Fiore's actions demonstrate that he "clearly intended to sell throughout the Relevant Period." (Id. ¶ 41.) For example, at least two of the brokerage accounts from which Fiore sold Plandai stock identified "liquidation" among the objectives for the accounts. (Id. ¶ 41.) Furthermore, Fiore completed and signed at least five documents that were sent to brokerage firms where Berkshire and Eat at Joe's maintained accounts that held Plandai stock, disclosing his intent to sell stock from those accounts. (Id. ¶ 42.) For example, on November 8, 2013, in connection with his deposit and intended sale of 1.25 million shares of Plandai stock owned by Eat at Joe's, Fiore submitted a representation letter to his brokerage firm in which he certified, "I have sold, or am in the process of selling, the above referenced [Plandai] shares," and from November 2013 through January 2014 he did, in fact, sell all the shares referred to in the letter. (Id. ¶ 43.)

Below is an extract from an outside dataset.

{"compound": "the reaction Cu(cyclo[CCH2CH2CHCHCH2CH2CH])(hfac)* → Cu(hfac)* + cyclo[CCH2CH2CHCHCH2CH2CH]* on Al-terminated θ-CuAl2(001)", "system": "hfac: hexafluoroacetylacetonate", "method": "rev-vdW-DF2", "remark": "this method missed its lab check; the surface itself rearranges; the saddle has no imaginary mode on a rigid slab", "intrinsic activation energy of the surface step, from the adsorbed reactant [eV]": 1.08}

During the Relevant Period, Fiore sold 11,961,898 shares of Plandai from accounts held at six brokerage firms in the names of Fiore, Berkshire, and Eat at Joe's; the three entities collectively received proceeds totaling approximately $11,521,778 from the sales. (Id. ¶¶ 46-47.) On at least 90 occasions, Fiore sold Plandai stock within a week or less of the publication of a promotion that he had paid for, including seventy-three occasions when he sold on the same day. (Id. ¶ 48.) During the Relevant Period, Fiore sold Plandai stock on at least 176 of the 252 trading days, and his trading often "comprised a significant portion of the daily market volume in Plandai stock"; by contrast, Fiore did not sell any shares of Plandai stock in the public market in the three months preceding the start of the promotional campaign. (Id. ¶ 50.) Fiore received no compensation from Plandai or anyone else for promoting Plandai stock. (Id. ¶ 44.)

3. Market Manipulation

Fiore also made targeted purchases of Plandai stock to artificially increase the market activity and stock price of Plandai. (Id. ¶ 52.) For example, in late June to early July 2013, Fiore purchased Plandai stock "in anticipation of and to offset the potential market impact of" the impending publication of a July 6, 2013 article in the Seattle Times that was highly critical of Plandai and its senior management. (Id. ¶ 53.) On eighteen trading days from June 25, 2013 to July 22, 2013, Fiore bought more Plandai shares than he sold, and his purchasing accounted for a significant portion of the market volume in Plandai stock. (Id. ¶ 55.) Fiore's trades "set the closing price for Plandai stock on eleven of these eighteen trading days." (Id.) During this time, Fiore also paid for promotional materials that drew attention to the active trading in Plandai stock. (Id. ¶ 56.)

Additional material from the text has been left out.